A Different Approach to Scoring

You’ve worked on a different approach for new scoring at Propel. Why did you feel the need to take a different approach to scoring in the first place?

(Be’Anka) Buyers are smarter than we give them credit for. Yet companies are very seller specific. We’re used to putting things in place to make sure we can capture data that we can score, which can create friction for users oftentimes just trying to get information.

In the past, all of our content was gated because we needed scoring information and we didn't see another way to get that. It was all about us, us, us.. We started last year to make this shift into what it would look like if we were a company that was more buyer centric and what it took to put them first and their experience first.

How would that buyer-focus approach change how we set up our campaigns, how we distributed content and what channels we use and how we use those channels? That's what started this thought about maybe there are some people coming to us literally just to engage with content. Maybe they're not ready just yet to convert to a sale.

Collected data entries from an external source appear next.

O18 0.14903 -0.18314 -0.16234
O19 0.00545 0.00429 -0.00978
O20 0.00412 -0.00365 0.00883
O21 -0.00058 -0.00687 0.00248
O22 0.00028 -0.00045 0.00013
O23 -0.00228 0.01252 0.00243
O24 -0.00149 -0.01146 -0.00263
O25 -0.00208 0.00209 -0.00478
O26 -0.00654 0.00684 -0.00466
O27 0.00000 -0.00167 -0.00592
O28 0.00203 -0.00645 -0.00434
O29 -0.00328 0.00030 0.01465
O30 -0.00315 0.01248 0.00403
O31 0.00898 -0.01989 -0.01267
O32 0.02086 0.00999 0.00593
P1 0.00164 -0.00126 -0.00587
P2 -0.00888 -0.00581 -0.00631
P3 -0.00210 0.00083 -0.00231
P4 0.00008 -0.00077 -0.00496
P5 -0.06547 0.12905 0.09929
P6 0.00447 -0.01322 0.02162
P7 -0.00469 0.00734 0.01021
P8 -0.00093 -0.00643 -0.01435
Ca1 -0.00135 -0.00023 -0.00325
Ca2 0.00457 -0.00005 -0.00277
Ca3 0.00047 -0.00611 0.00099
Ca4 -0.00304 -0.00303 -0.00593
Ca5 -0.00161 -0.01634 0.00775
Ca6 -0.00043 0.00444 -0.00321
Sc1 -0.00041 0.00185 -0.00141
Sc2 -0.00405 0.00668 0.00235
Sc3 -0.02856 0.02925 0.01276
Sc4 -0.00078 -0.00270 -0.00185

O18 moved by -0.00083 -0.01498 -0.00001
O1 -0.00778 -0.00380 0.00792
O2 -0.00302 0.00242 0.00414
O3 0.00184 -0.00381 -0.00639
O4 -0.00335 -0.00485 0.00084
O5 0.04572 -0.04174 -0.03770
O6 0.00165 0.00098 0.00263
O7 -0.00136 -0.00033 -0.00292
O8 -0.00185 0.00444 -0.00203
O9 0.00008 0.02106 -0.01362
O10 -0.00514 0.01466 -0.00371
O11 -0.00107 -0.00125 -0.00320
O12 0.00014 0.00167 -0.00345
O13 0.00080 0.00268 0.00436
O14 0.00393 -0.00271 -0.00139
O15 0.00580 -0.00326 -0.00013
O16 -0.00014 -0.00832 0.00250
O17 0.01000 -0.02610 0.01327
O18 -0.14872 0.18357 0.16101
O19 -0.00123 -0.00454 0.00602
O20 0.00150 -0.00296 -0.00063
O21 -0.00054 -0.00706 0.00048
O22 0.00071 0.00200 0.00485
O23 -0.00107 -0.00079 -0.00366
O24 0.00044 0.01197 0.00033
O25 -0.00291 0.00096 -0.00678
O26 -0.00030 -0.00408 0.00400
O27 -0.00205 -0.00273 0.00126
O28 0.00213 -0.00600 -0.00556
O29 -0.00561 -0.00651 -0.01059
O30 0.00676 -0.00898 -0.01377
O31 -0.00495 0.01961 0.01029
O32 0.02093 0.01080 0.00321
P1 0.00109 0.00044 -0.00099
P2 -0.00910 -0.00909 -0.00142
P3 -0.00301 0.00001 0.00275
P4 -0.00007 0.00514 0.00399
P5 0.06419 -0.13087 -0.09408
P6 -0.00337 0.01322 -0.02016
P7 0.00134 -0.00622 -0.01098
P8 0.00091 0.00676 0.01151
Ca1 -0.00145 0.00078 0.00234
Ca2 0.00448 -0.00049 0.00157
Ca3 0.00117 -0.00094 0.00045
Ca4 0.00347 0.00468 0.00503
Ca5 0.00065 0.01259 -0.00179
Ca6 -0.00132 -0.00266 0.00132
Sc1 -0.00070 0.00273 0.00479
Sc2 0.00254 -0.00682 0.00141
Sc3 0.02703 -0.03085 -0.01466
Sc4 0.00080 0.00461 -0.00256

O18 moved by 0.00008 0.00110 0.01496
O1 -0.00805 -0.00747 0.01649
O2 -0.00621 0.00590 0.01225
O3 0.00043 -0.00263 0.00216
O4 -0.00202 -0.00212 0.00447
O5 -0.02121 0.02395 -0.00268
O6 0.00173 -0.00857 -0.00945
O7 0.00024 0.00036 0.00411
O8 -0.00227 0.00117 0.00228
O9 -0.00270 0.01212 0.08624
O10 -0.00431 0.01350 0.00285
O11 -0.00374 -0.00486 0.00631
O12 0.00076 0.00852 0.00704
O13 0.00432 -0.00277 0.01213
O14 0.00203 0.00051 0.00369
O15 0.00372 -0.00355 0.00504
O16 0.00232 0.00644 -0.00675
O17 0.00220 0.01228 -0.01674
O18 0.30950 -0.19693 -0.50425
O19 0.00247 -0.00507 -0.01118
O20 0.00492 -0.00266 0.01096
O21 -0.00063 -0.00804 0.00535
O22 0.00218 -0.00285 0.00468
O23 -0.00140 0.01397 0.00309
O24 -0.00613 -0.01369 0.00586
O25 -0.00027 0.00106 -0.00071
O26 -0.00449 0.00275 -0.00736
O27 -0.00156 -0.00560 -0.00350
O28 0.00202 -0.00468 0.00039
O29 -0.00291 0.00953 0.02123
O30 -0.00567 0.01489 0.00129
O31 -0.01764 -0.00271 -0.00932
O32 0.02116 0.01062 0.00942
P1 0.00239 -0.00115 -0.01333
P2 -0.00836 -0.00632 -0.01453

(Alex) We’re looking more strongly at the audience that normally comes from content download and focusing on engaging that audience. We’re not trying to push these people, get to this magical lead score that then they become an MQL and they're forced over to a salesperson. Instead we are focusing on this brand engagement audience, which we're hoping that we can become a more trusted advisor for instead of just trying to sell them something.